> _Activity_:
Using the passage on LoRA (Low-Rank Adaptation), answer these three questions.
1. How much GPU memory might a full fine-tune of a 7B parameter model require?
2. In which community is LoRA said to be particularly popular?
3. How many parameters are given for the small trainable matrices that LoRA adds?

> _Document passage_:
___

What is LoRA (Low-Rank Adaptation)?

Definition

LoRA stands for Low-Rank Adaptation — a technique for fine-tuning large AI models efficiently by training only a small number of additional parameters instead of the full model.

A full fine-tune of a 7B parameter model might require 28+ GB of GPU memory. LoRA achieves comparable results using 1-5% of those parameters, making fine-tuning accessible on consumer GPUs. It’s particularly popular in the AI image generation community, where LoRA models are shared to add specific styles, characters, or concepts to Stable Diffusion and FLUX.

How It Works

Full Fine-tuning:
  Update ALL 7 billion parameters ← requires 28+ GB VRAM

LoRA:
  Freeze original weights (7B params)
  + Add small trainable matrices (1-100M params)

___

> _Dataset excerpt_:
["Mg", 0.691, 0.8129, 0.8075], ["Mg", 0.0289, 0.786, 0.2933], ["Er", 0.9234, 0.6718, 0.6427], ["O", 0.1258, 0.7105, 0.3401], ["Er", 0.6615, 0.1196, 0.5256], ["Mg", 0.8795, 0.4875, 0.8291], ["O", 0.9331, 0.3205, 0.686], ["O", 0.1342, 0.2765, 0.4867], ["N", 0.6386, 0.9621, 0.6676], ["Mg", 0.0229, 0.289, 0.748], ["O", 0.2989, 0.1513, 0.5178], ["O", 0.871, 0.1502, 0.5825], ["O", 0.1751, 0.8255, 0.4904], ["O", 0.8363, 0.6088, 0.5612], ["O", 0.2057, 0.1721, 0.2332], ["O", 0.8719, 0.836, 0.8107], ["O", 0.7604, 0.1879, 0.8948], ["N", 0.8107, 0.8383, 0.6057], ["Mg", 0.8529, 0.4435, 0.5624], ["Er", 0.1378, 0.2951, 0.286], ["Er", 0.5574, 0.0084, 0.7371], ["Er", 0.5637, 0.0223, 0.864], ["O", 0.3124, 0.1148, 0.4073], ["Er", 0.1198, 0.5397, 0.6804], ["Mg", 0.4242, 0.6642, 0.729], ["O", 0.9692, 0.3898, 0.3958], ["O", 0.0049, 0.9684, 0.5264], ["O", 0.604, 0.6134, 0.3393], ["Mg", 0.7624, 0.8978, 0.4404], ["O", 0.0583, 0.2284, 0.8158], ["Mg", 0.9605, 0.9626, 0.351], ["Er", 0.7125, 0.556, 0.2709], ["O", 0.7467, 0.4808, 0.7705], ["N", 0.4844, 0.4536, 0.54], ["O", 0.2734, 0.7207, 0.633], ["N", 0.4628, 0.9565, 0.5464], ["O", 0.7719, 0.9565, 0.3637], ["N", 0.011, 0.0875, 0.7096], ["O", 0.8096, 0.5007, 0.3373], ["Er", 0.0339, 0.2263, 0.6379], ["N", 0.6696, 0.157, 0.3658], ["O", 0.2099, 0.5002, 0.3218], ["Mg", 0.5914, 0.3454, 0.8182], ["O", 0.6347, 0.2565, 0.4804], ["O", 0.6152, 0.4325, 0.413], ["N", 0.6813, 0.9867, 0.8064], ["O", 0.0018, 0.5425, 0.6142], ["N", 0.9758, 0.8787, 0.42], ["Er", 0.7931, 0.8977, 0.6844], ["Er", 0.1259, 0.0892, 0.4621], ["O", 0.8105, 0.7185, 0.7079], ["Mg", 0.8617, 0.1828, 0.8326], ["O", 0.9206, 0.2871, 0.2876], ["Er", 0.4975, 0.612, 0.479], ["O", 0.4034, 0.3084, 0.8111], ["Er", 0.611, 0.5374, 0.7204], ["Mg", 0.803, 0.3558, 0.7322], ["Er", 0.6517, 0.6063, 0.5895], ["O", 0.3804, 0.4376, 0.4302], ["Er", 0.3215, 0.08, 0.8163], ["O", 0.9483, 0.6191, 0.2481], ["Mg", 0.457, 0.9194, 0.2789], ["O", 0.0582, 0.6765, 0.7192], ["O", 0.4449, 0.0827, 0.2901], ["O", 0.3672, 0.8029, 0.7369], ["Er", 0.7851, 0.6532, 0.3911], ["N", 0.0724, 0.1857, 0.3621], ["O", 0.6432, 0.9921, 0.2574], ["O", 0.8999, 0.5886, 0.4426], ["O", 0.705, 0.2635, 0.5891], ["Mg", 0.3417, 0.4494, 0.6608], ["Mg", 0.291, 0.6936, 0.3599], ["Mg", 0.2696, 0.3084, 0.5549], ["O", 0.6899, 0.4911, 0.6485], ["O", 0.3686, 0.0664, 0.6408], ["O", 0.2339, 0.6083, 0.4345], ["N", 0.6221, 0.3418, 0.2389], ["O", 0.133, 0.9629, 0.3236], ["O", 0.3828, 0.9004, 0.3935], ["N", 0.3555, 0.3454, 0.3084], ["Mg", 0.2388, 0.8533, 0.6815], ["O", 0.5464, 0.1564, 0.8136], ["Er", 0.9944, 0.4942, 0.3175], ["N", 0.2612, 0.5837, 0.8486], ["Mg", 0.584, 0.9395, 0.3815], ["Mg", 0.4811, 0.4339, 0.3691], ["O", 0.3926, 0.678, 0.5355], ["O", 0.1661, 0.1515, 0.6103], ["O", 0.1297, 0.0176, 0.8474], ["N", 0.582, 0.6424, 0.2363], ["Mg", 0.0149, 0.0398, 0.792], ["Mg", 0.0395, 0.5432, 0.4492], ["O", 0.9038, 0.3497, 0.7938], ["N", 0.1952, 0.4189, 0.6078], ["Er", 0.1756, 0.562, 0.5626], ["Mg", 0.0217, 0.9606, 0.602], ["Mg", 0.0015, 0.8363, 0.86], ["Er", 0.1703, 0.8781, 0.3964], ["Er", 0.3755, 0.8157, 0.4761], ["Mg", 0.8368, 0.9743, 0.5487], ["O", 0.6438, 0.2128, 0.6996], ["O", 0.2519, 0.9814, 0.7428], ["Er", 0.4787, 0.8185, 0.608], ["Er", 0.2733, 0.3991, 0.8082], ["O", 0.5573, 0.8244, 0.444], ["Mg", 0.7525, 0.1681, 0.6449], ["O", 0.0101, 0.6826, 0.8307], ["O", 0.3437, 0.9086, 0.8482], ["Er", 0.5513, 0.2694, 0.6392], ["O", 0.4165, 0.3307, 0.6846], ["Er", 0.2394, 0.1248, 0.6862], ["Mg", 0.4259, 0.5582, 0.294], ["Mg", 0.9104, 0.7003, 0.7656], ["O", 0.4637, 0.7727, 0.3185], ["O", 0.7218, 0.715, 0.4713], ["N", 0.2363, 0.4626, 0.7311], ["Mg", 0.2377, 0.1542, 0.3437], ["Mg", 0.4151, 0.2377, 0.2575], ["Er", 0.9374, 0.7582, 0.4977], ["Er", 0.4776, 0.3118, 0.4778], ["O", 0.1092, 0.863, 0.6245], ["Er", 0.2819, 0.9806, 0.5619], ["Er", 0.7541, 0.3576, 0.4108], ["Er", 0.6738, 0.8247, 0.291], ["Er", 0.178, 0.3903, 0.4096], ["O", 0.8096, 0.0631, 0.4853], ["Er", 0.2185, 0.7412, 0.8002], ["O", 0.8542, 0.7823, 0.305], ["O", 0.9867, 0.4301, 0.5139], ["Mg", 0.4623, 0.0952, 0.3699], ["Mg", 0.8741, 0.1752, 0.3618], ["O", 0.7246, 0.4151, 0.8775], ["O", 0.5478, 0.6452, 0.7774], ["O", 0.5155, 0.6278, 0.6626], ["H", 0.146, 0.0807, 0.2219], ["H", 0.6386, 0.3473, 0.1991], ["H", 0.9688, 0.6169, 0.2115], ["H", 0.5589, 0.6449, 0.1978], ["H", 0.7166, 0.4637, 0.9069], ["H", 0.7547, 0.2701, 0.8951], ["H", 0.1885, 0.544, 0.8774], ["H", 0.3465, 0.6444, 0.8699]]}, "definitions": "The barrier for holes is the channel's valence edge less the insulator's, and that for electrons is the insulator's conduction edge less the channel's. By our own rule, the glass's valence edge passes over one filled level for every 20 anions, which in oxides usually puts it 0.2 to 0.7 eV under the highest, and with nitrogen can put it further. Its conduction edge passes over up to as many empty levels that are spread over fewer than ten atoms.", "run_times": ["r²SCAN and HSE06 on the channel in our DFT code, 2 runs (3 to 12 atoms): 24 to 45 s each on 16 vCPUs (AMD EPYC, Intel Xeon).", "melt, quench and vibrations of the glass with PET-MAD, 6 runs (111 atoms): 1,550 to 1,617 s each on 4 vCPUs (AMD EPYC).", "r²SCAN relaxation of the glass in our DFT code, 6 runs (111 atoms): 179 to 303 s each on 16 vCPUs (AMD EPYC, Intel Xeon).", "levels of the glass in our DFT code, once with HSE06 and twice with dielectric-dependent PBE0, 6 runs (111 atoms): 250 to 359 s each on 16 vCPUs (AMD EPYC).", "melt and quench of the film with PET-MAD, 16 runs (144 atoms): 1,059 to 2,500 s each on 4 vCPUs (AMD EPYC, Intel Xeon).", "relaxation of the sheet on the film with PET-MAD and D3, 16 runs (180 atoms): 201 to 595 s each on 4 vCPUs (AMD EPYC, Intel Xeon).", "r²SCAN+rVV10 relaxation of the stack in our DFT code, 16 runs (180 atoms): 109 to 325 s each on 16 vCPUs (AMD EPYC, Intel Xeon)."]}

___

> _Answer to the exercise_:
1. 28+ GB.
2. The AI image generation community.
3. 1-100M.